Tunisia’s president has become a surprise champion of Arabic calligraphy, shining a light on the artistic tradition as Arab states lobby for its recognition by UNESCO, the Agence-France Presse reported.

President Kais Saied, who had studied with well-known Tunisian calligrapher Omar Jomni, sparked a debate over social media as images emerged of hand-written presidential letters on official paper not long after he took office in October last year.The presidency later released a video showing him writing in a guest book to prove that Saied had penned the documents himself.

The president “writes official correspondence in maghrebi script and private letters in diwani”, Jomni said, referring to two forms of Arabic calligraphy. The president’s “recognition” of calligraphy has warmed artists’ hearts, Jomni said, giving them hope for a brighter future for an art form that was like “a closed book”.

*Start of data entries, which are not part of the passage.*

Relaxed structures: I41/amd TiO2(101) on P-3m1 SnSe2(0001)

4 cells of TiO2(101) on 6 of SnSe2(0001), with [010] along [11-20]; the film is strained by +1.3% and −2.7% in the plane and +1.0% along its normal. The learned potential PET-MAD placed the film on the substrate, for up to three pairs of terminations. DFT then relaxed up to 6 Å on each side of the interface, with the rest of the substrate held and the rest of the film rigid, and the same atoms of each slab alone.

The strained slab of I41/amd TiO2(101) alone (96 O and 48 Ti atoms), relaxed in r2SCAN+rVV10:
144
Lattice="3.8345 0 0 0 19.9247 0 0 0 33.6" pbc="T T F"
O 1.844 0.19 6.799
O 3.761 5.171 6.799
O 1.844 10.153 6.799
O 3.761 15.134 6.799
O 1.844 3.103 7.441
O 3.761 8.084 7.441
O 1.844 13.066 7.441
O 3.761 18.047 7.441
Ti 3.761 3.567 7.63
Ti 1.844 8.549 7.63
Ti 3.761 13.53 7.63
Ti 1.844 18.511 7.63
O 3.761 1.651 8.229
O 1.844 6.632 8.229
O 3.761 11.614 8.229
O 1.844 16.595 8.229
Ti 1.845 1.333 8.26
Ti 3.762 6.314 8.26
Ti 1.845 11.295 8.26
Ti 3.762 16.276 8.26
O 3.761 4.452 9.169
O 1.844 9.433 9.169
O 3.761 14.415 9.169
O 1.844 19.396 9.169
O 1.846 1.724 10.28
O 3.763 6.705 10.28
O 1.846 11.687 10.28
O 3.763 16.668 10.28
Ti 3.765 4.954 11.057
Ti 1.848 9.935 11.057
Ti 3.765 14.916 11.057
Ti 1.848 19.897 11.057
O 1.845 4.592 11.172
O 3.762 9.573 11.172
O 1.845 14.554 11.172
O 3.762 19.536 11.172
O 3.763 3.117 11.824
O 1.846 8.098 11.824
O 3.763 13.079 11.824
O 1.846 18.06 11.824
Ti 1.845 2.806 11.942
Ti 3.762 7.788 11.942
Ti 1.845 12.769 11.942
Ti 3.762 17.75 11.942
O 1.845 0.969 12.648
O 3.762 5.951 12.648
O 1.845 10.932 12.648
O 3.762 15.913 12.648
O 1.848 3.134 13.843
O 3.766 8.116 13.843
O 1.848 13.097 13.843
O 3.766 18.078 13.843
Ti 1.854 1.297 14.545
Ti 3.771 6.278 14.545
Ti 1.854 11.259 14.545
Ti 3.771 16.24 14.545
O 3.763 0.968 14.69
O 1.845 5.949 14.69
O 3.763 10.93 14.69
O 1.845 15.911 14.69
O 3.764 4.496 15.352
O 1.847 9.477 15.352
O 3.764 14.458 15.352
O 1.847 19.439 15.352
Ti 1.845 4.167 15.493
Ti 3.762 9.149 15.493
Ti 1.845 14.13 15.493
Ti 3.762 19.111 15.493
O 1.845 2.33 16.2
O 3.762 7.312 16.2
O 1.845 12.293 16.2
O 3.762 17.274 16.2
O 1.848 4.495 17.395
O 3.766 9.476 17.395
O 1.848 14.458 17.395
O 3.766 19.439 17.395
Ti 1.854 2.658 18.097
Ti 3.771 7.639 18.097
Ti 1.854 12.62 18.097
Ti 3.771 17.601 18.097
O 3.763 2.329 18.242
O 1.845 7.31 18.242
O 3.763 12.291 18.242
O 1.845 17.272 18.242
O 1.847 0.876 18.904
O 3.764 5.857 18.904
O 1.847 10.838 18.904
O 3.764 15.819 18.904
Ti 3.762 0.547 19.045
Ti 1.845 5.528 19.045
Ti 3.762 10.509 19.045
Ti 1.845 15.491 19.045
O 1.845 3.691 19.751
O 3.762 8.672 19.751
O 1.845 13.654 19.751
O 3.762 18.635 19.751
O 3.766 0.875 20.946
O 1.848 5.856 20.946
O 3.766 10.837 20.946
O 1.848 15.819 20.946
Ti 1.854 4.019 21.648
Ti 3.771 9 21.648
Ti 1.854 13.981 21.648
Ti 3.771 18.962 21.648
O 3.763 3.69 21.793
O 1.845 8.671 21.793
O 3.763 13.652 21.793
O 1.845 18.633 21.793
O 1.846 2.224 22.418
O 3.764 7.205 22.418
O 1.846 12.187 22.418
O 3.764 17.168 22.418
Ti 3.768 1.869 22.538
Ti 1.851 6.85 22.538
Ti 3.768 11.831 22.538
Ti 1.851 16.812 22.538
O 3.761 0.109 23.311
O 1.844 5.09 23.311
O 3.761 10.071 23.311
O 1.844 15.053 23.311
O 3.763 2.36 24.425
O 1.845 7.341 24.425
O 3.763 12.322 24.425
O 1.845 17.303 24.425
Ti 3.762 0.5 25.335
Ti 1.845 5.481 25.335
Ti 3.762 10.462 25.335
Ti 1.845 15.443 25.335
O 1.845 0.176 25.357
O 3.762 5.157 25.357
O 1.845 10.139 25.357
O 3.762 15.12 25.357
Ti 3.762 3.251 25.959
Ti 1.845 8.232 25.959
Ti 3.762 13.213 25.959
Ti 1.845 18.194 25.959
O 1.846 3.707 26.162
O 3.763 8.688 26.162
O 1.846 13.669 26.162
O 3.763 18.65 26.162
O 3.762 1.636 26.792
O 1.845 6.617 26.792
O 3.762 11.598 26.792
O 1.845 16.579 26.792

Today, following the 2011 revolution, a young generation of calligraphers is calling for a reinvention of the art form to reflect the spirit of the times — “so that it doesn’t get rusty and outdated”, Karim Jabbari told AFP. The artist in his thirties is known internationally for his large-scale calligraphy works, often created with light using long-exposure photography, or in mural form.

 This comes as calligraphy in Tunisia lacks the prominence it enjoys in some other Arab countries. With a lack of instructors, courses will likely have to end this year, according to the institute’s head, Abdel Jaoued Lotfi.

“There are not enough professional calligraphers in Tunisia,” said calligraphy master Jomni, who is in his sixties. You can count them on one hand and they are working in precarious conditions.”

Sixteen Arab countries, including Tunisia, Egypt, Iraq and Saudi Arabia, have prepared a proposal to have Arabic calligraphy inscribed on the UNESCO list of humanity’s intangible cultural heritage.

It’s a chance to consider calligraphy “as a whole culture and living heritage… and not just as a simple technical skill”, said Imed Soula, a researcher overseeing Tunisia’s submission to the UN cultural body.

He said Tunisia’s fading calligraphy practice, which traditionally saw artists tackle surfaces like copper or stone, was also linked to the growing use of new technologies, some of which have moved it away from its performing-art dimension.